Women’s soccer at the international level continues to evolve. Fifteen years ago, there were only a couple of teams that would have a legitimate chance to win a world championship. Currently, there are half a dozen teams that on any given day could win the event, perhaps even one or two more. The increasingly competitive arena, coupled with the fact that the United States have not been winning on a consistent basis, have caused many to evaluate carefully how we are identifying and developing players here in this country. We have been able to learn a lot by observing the training and playing environments of the different countries that we are competing against.
During the last Women’s World Cup, the United States displayed a very determined, yet predictable style of play. In an analysis of their semi-final match played against Brazil, they had nineteen attempts where they had possession coming out of their defensive third of the field. One of their backs had the ball, and there was a build-up leading to that possession. From this situation, they were only able to play through the three lines (positions) of the field one time successfully. This direct style reflected the lack of ability and willingness to solve the problems in the game with creativity and skill. Instead, they determine to solve the game with their athleticism, and play directly in to the forwards, or even directly over the opposing backs. The result is a very predictable attack that is easy to figure out and adjust to. As the other countries have increased their athleticism, this solution to the game becomes less effective, as was seen in that emphatic win by Brazil.
It is to be noted that one year later, under the direction of a new coach, the US women were able to capture the gold medal in the Olympics, by playing a much more indirect style, relying on a more sophisticated attack, which relied less on the athletic dimension. However, it was not as an emphatic win as it has been in the past as the U.S. lost their first game in group play to Norway, and failed to develop a consistency in their style of play against the top level teams. Their mental toughness carried them through several contests, as well as some spectacular play by some individuals in defense.
As a result, the continued cycle of player identification and development takes on an even greater significance. As mentioned above, the US lacks the creative-technical player that the top teams in the world have. We must take a close look at the standard training model that is used in this country. Over reliance on coach centered training has failed to produce the kind of player that is needed in order to continue to excel at the international level in women’s soccer. This type of training is part of our sporting culture here in this country. A casual observation of our major sports that are covered by the media reveals teams that are led by strong coaches, and it is this coach’s way that is often given the most credibility. Just notice how often the camera focuses in on the coach during an American football, basketball, or baseball game being covered on television. In contrast, when you watch a soccer game on television in Brazil, the coach is rarely shown on screen. When he is, it is usually in relation to a goal or spectacular play, as he celebrates with the other bench personnel. It is either that, or the camera finds him sitting on the bench and taking notes as he observes the team playing in the game. Clearly, in those cultures, it is a players’ game. As a result, the players are determined, skillful, take initiative to solve problems and make decisions. True, there is a team tactic that is followed, often determined with input from the coach, but it is clear that the players are the one to implement the plan, and are mostly free from interference by the coach during the game.

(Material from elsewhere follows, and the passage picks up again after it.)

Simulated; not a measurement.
{"material": "F-43m GaP(100) on P6₃mc GaN(11-20)", "family": "junctions of semiconductors and insulators", "design": {"substrate": "GaN", "film": "GaP", "fit": 1}, "method": "One abrupt interface between two stoichiometric slabs in vacuum, at 0 K, with the film strained to the substrate. Indices are on the axes of each space group's standard setting. Each crystal was relaxed beforehand in r²SCAN+rVV10 in VASP. The learned potential PET-MAD ranked its faces and endings, and with D3 chose the arrangement, and but for magnetic metals and some other magnets set the film's thinning and inner displacements and each slab's far face, which DFT holds as they are. r²SCAN+rVV10 in our DFT code (PAW, 480 eV, dipole correction) relaxed up to 6 Å on each side of the interface, and the same atoms of each slab alone, for up to three pairs of endings. The values are those of the pair with the highest work of separation less the cost of its two cuts, which is the potential's less what the bare slabs gain in DFT. Band edges are those of the unstrained bulk crystals in HSE06, plus any spin–orbit shift from r²SCAN in VASP, lined up by the atoms' potentials in each slab's middle, and followed to the interface along any field there.", "check_against_measurements": {"summary": "The valence offsets were compared with published measurements on 103 pairs, whatever face was measured, and the conduction offsets on 40, many of them derived from measured gaps. They were 0.91 and 0.93 eV off (root mean square). Half of the valence offsets were within 0.38 eV, but 19 missed by over 1 eV, and the worst by 3.9 eV. Sorted afterwards, those with a face that is said to be made neutral by a partly filled plane, or with a warning of a field, did no better than predicting no change, and those with a gap of over 6 eV were about 1.2 eV off. The work and the dipole are unchecked. About a fifth of the library was added after this comparison: most of its magnets, ordered alloys and semimetals, every crystal of over 24 atoms, and those with Pr, Nd or a noble gas.", "properties": {"valence offset": {"bar": "missed, with a mean error in a change of 0.92 eV, against a bar of 0.35 and 1.76 for predicting no change", "least_change_taken_as_resolved": "0.95 eV"}, "conduction offset": {"bar": "missed, with a mean error in a change of 0.70 eV, against a bar of 0.35 and 1.42 for predicting no change", "least_change_taken_as_resolved": "0.95 eV"}}}, "known_limit": "Our DFT code often warns that a k-mesh, which is shifted off Γ, lacks the crystal's symmetry. For 107 bulk crystals with that warning, the HSE06 gaps were within 0.1 eV of VASP's. Its effect on the slabs is untested.", "warnings": ["Nothing tests how far the two crystals would react in time, or whether this interface could be grown. Other faces, endings or oxygen contents can give very different values."], "caution": "Some of these results are doubtful; see the notes after them.", "substrate": {"formula": "GaN", "space_group": "P6_3mc", "lattice_lengths_A": [3.182, 3.182, 5.183], "face": "(11-20)", "cells_in_the_ending": 1, "outer_planes_before_relaxing": "Ga₂N₂, Ga₂N₂ at 1.6 Å", "on_the_relaxed_bare_face": "each element's outermost atom lies at a depth of 0.0 Å for N and 0.2 Å for Ga", "hse06_gap_eV": 3.2, "r2scan_rvv10_gap_without_spin_orbit_coupling_eV": 2.32, "spin_orbit_coupling_included": true, "bare_ionisation_energy_eV": 6.63, "bare_electron_affinity_eV": 3.43}, "film": {"formula": "GaP", "space_group": "F-43m", "lattice_lengths_A": [5.434, 5.434, 5.434], "face": "(100)", "cells_in_the_ending": 2, "outer_planes_before_relaxing": "Ga, P₂ at 1.4 Å, Ga₂ at 2.7 Å", "on_the_relaxed_bare_face": "each element's outermost atom lies at a depth of 0.0 Å for Ga and 0.2 Å for P", "note": "The lattice lengths are the unstrained crystal's, and the bare levels the strained film's.", "hse06_gap_eV": 2.21, "r2scan_rvv10_gap_without_spin_orbit_coupling_eV": 1.79, "spin_orbit_coupling_included": true, "bare_ionisation_energy_eV": 5.2, "bare_electron_affinity_eV": 2.99}, "fit": "2 cells of GaP(100) on 1 of GaN(11-20), with [001] along [0001], in 28.6 Å² and 76 atoms; the film is strained by +1.4% and −4.6% in the plane and +1.7% along its normal", "values": {"valence_offset_eV": 0.87, "conduction_offset_eV": -0.12, "work_of_separation_J_per_m2": 1.81, "shortest_distance_across_A": 1.92, "interface_dipole_eV": -0.55, "alignment": "between types I and II, as the two conduction edges are nearly level"}, "standard_errors": {}, "definitions": {"valence_offset_eV": "The film's valence edge less the substrate's.", "conduction_offset_eV": "The film's conduction edge less the substrate's.", "work_of_separation_J_per_m2": "The energy to part the interface into two relaxed slabs, with the film still strained.", "shortest_distance_across_A": "The shortest distance between an atom of the substrate and one of the film.", "interface_dipole_eV": "How far joining raises the film's levels against the substrate's, from where a common vacuum level puts them."}, "search": ["the learned potential PET-MAD, with D3's dispersion, relaxed 32 placings of 2 pairs of endings, and has a work of separation of 1.80 J/m² for this one", "GaN ends, before relaxing and in one cell of its face, in Ga₂N₂, Ga₂N₂ at 1.6 Å", "GaP(100) is made neutral by a partly filled outer plane, and ends, before relaxing and in 2 cells of its face, in Ga, P₂ at 1.4 Å, Ga₂ at 2.7 Å"], "other_endings": ["in the same DFT with GaP ending in P, Ga₂ at 1.4 Å, P₂ at 2.7 Å, which ranks 0.49 J/m² behind: valence offset +1.57 eV, conduction offset +0.58 eV, dipole +1.64 eV and work of separation 1.68 J/m², with a bare ionisation energy of 6.70 eV for GaP and P–N nearest across (its joined cell's furthest atom, of P, moved 0.53 Å; less sure, for states deep in a bare slab's gap)"], "bonding": "shortest distance across 1.92 Å (Ga–N, the film's atom first); contacts within 1.17 times their covalent radii and 0.7 Å of both atoms' shortest: Ga–N 3.5 per nm² at 1.92 Å, P–Ga 7.0 per nm² at 2.41–2.52 Å", "structure": {"cell_A": [[5.183, 0.0, 0.0], [0.0, 5.512, 0.0], [0.0, 0.0, 50.4]], "symbols": "Ga Ga N N Ga Ga N N Ga Ga N N Ga Ga N N Ga Ga N N Ga Ga N N Ga Ga N N Ga Ga N N Ga Ga N N Ga Ga N N Ga Ga N N Ga Ga N N Ga P P Ga Ga P P Ga Ga P P Ga Ga P P Ga Ga P P Ga Ga P P Ga Ga P P Ga", "substrate_atoms": 48, "positions_from_the_learned_potential_A": [[5.06, 0.73, 7.17], [2.46, 4.78, 7.17], [3.25, 0.93, 6.94], [0.66, 4.57, 6.94], [5.18, 3.65, 8.49], [2.59, 1.86, 8.49], [3.23, 3.68, 8.53], [0.64, 1.84, 8.53], [5.18, 0.91, 10.15], [2.59, 4.6, 10.15], [3.22, 0.93, 10.12], [0.63, 4.58, 10.12], [5.18, 3.67, 11.71], [2.59, 1.84, 11.71], [3.23, 3.67, 11.71], [0.64, 1.84, 11.71], [5.18, 0.92, 13.31], [2.59, 4.59, 13.31], [3.23, 0.92, 13.31], [0.64, 4.59, 13.31], [5.18, 3.67, 14.9], [2.59, 1.84, 14.9], [3.23, 3.67, 14.9], [0.64, 1.84, 14.9], [5.18, 0.92, 16.49], [2.59, 4.59, 16.49], [3.23, 0.92, 16.49], [0.64, 4.59, 16.49], [5.18, 3.67, 18.08], [2.59, 1.84, 18.08], [3.23, 3.67, 18.08], [0.64, 1.84, 18.08], [5.18, 0.91, 19.66], [2.59, 4.6, 19.66], [3.23, 0.92, 19.67], [0.64, 4.59, 19.67], [0.0, 3.66, 21.26], [2.58, 1.85, 21.24], [3.23, 3.69, 21.26], [0.64, 1.83, 21.23], [0.02, 0.91, 22.85], [2.58, 4.65, 22.81], [3.25, 0.96, 22.84], [0.63, 4.58, 22.88], [5.15, 3.55, 24.42], [2.55, 1.95, 24.35], [3.22, 3.79, 24.45], [0.69, 1.83, 24.33], [4.57, 5.29, 43.46], [3.07, 1.34, 43.31], [0.89, 3.73, 43.31], [4.58, 2.53, 41.86], [1.99, 5.29, 41.83], [3.29, 3.91, 40.44], [0.68, 1.15, 40.44], [4.58, 5.29, 39.07], [1.99, 2.53, 39.08], [3.28, 1.15, 37.69], [0.69, 3.91, 37.69], [4.58, 2.53, 36.31], [1.99, 5.28, 36.31], [3.28, 3.91, 34.93], [0.69, 1.15, 34.93], [4.58, 5.28, 33.55], [1.99, 2.53, 33.55], [3.28, 1.15, 32.17], [0.69, 3.91, 32.17], [4.55, 2.57, 30.79], [2.0, 5.26, 30.8], [3.26, 3.9, 29.36], [0.7, 1.17, 29.48], [4.65, 5.34, 28.08], [1.97, 2.4, 27.99], [3.46, 1.26, 26.58], [0.62, 3.87, 26.72], [2.49, 4.83, 25.89]], "relaxed_positions_A": [[5.06, 0.73, 7.17], [2.46, 4.78, 7.17], [3.25, 0.93, 6.94], [0.66, 4.57, 6.94], [5.18, 3.65, 8.49], [2.59, 1.86, 8.49], [3.23, 3.68, 8.53], [0.64, 1.84, 8.53], [5.18, 0.91, 10.15], [2.59, 4.6, 10.15], [3.22, 0.93, 10.12], [0.63, 4.58, 10.12], [5.18, 3.67, 11.71], [2.59, 1.84, 11.71], [3.23, 3.67, 11.71], [0.64, 1.84, 11.71], [5.18, 0.92, 13.31], [2.59, 4.59, 13.31], [3.23, 0.92, 13.31], [0.64, 4.59, 13.31], [5.18, 3.67, 14.9], [2.59, 1.84, 14.9], [3.23, 3.67, 14.9], [0.64, 1.84, 14.9], [5.18, 0.92, 16.49], [2.59, 4.59, 16.49], [3.23, 0.92, 16.49], [0.64, 4.59, 16.49], [5.18, 3.67, 18.08], [2.59, 1.84, 18.08], [3.23, 3.67, 18.08], [0.64, 1.84, 18.08], [5.18, 0.91, 19.66], [2.59, 4.6, 19.66], [3.23, 0.92, 19.67], [0.64, 4.59, 19.67], [0.01, 3.66, 21.27], [2.58, 1.86, 21.24], [3.23, 3.69, 21.26], [0.64, 1.83, 21.23], [0.03, 0.9, 22.85], [2.58, 4.65, 22.81], [3.26, 0.96, 22.84], [0.63, 4.58, 22.88], [5.16, 3.54, 24.43], [2.55, 1.96, 24.34], [3.22, 3.79, 24.44], [0.7, 1.82, 24.33], [4.55, 5.3, 43.48], [3.06, 1.35, 43.33], [0.88, 3.74, 43.34], [4.56, 2.54, 41.89], [1.97, 5.3, 41.85], [3.28, 3.92, 40.47], [0.67, 1.16, 40.47], [4.57, 5.3, 39.09], [1.98, 2.54, 39.1], [3.27, 1.16, 37.72], [0.68, 3.92, 37.72], [4.56, 2.54, 36.33], [1.97, 5.29, 36.33], [3.27, 3.92, 34.95], [0.68, 1.16, 34.95], [4.56, 5.29, 33.57], [1.97, 2.54, 33.57], [3.27, 1.16, 32.19], [0.68, 3.92, 32.19], [4.54, 2.57, 30.81], [1.99, 5.26, 30.81], [3.24, 3.9, 29.36], [0.69, 1.17, 29.5], [4.64, 5.34, 28.09], [1.96, 2.4, 28.0], [3.45, 1.26, 26.59], [0.62, 3.88, 26.73], [2.48, 4.83, 25.88]], "largest_force_eV_per_A": 0.022}, "notes_on_the_results": {"warnings": ["GaP's bare levels, and so the dipole, are those of its partly filled plane, and may be far from a real surface's. So may the line-up, where the crystals hardly bond."]}, "run_times": ["structure search with the learned potential PET-MAD and D3 (76 atoms): 128 s on 16 vCPUs (AMD EPYC).", "r²SCAN+rVV10 potentials and edges of a bulk crystal in our DFT code, 2 runs (2 to 4 atoms): 3 to 6 s each on 16 vCPUs (AMD EPYC, Intel Xeon).", "HSE06 band edges of a bulk crystal in our DFT code, 2 runs (2 to 4 atoms): 8 to 9 s each on 16 vCPUs (Intel Xeon).", "r²SCAN+rVV10 relaxation of a slab in our DFT code, 5 runs (28 to 76 atoms): 28 to 134 s each on 16 vCPUs (AMD EPYC).", "r²SCAN+rVV10 single point of a slab in our DFT code, 5 runs (28 to 76 atoms): 14 to 54 s each on 16 vCPUs (AMD EPYC, Intel Xeon)."]}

This is the game that has evolved to what we know as the modern game of international soccer. It is a player-centered game. Now, the coaching methodology used to prepare players to excel in this game needs to evolve as well. Reliance on coach centered, drill oriented training is not an effective way to produce those characteristics that are needed. Instead, a player-centered, games approach needs to be the methodology used. Creative, skillful players will be the outcome. These are the players that are exciting to watch, and effective at solving the problems presented to them in the game.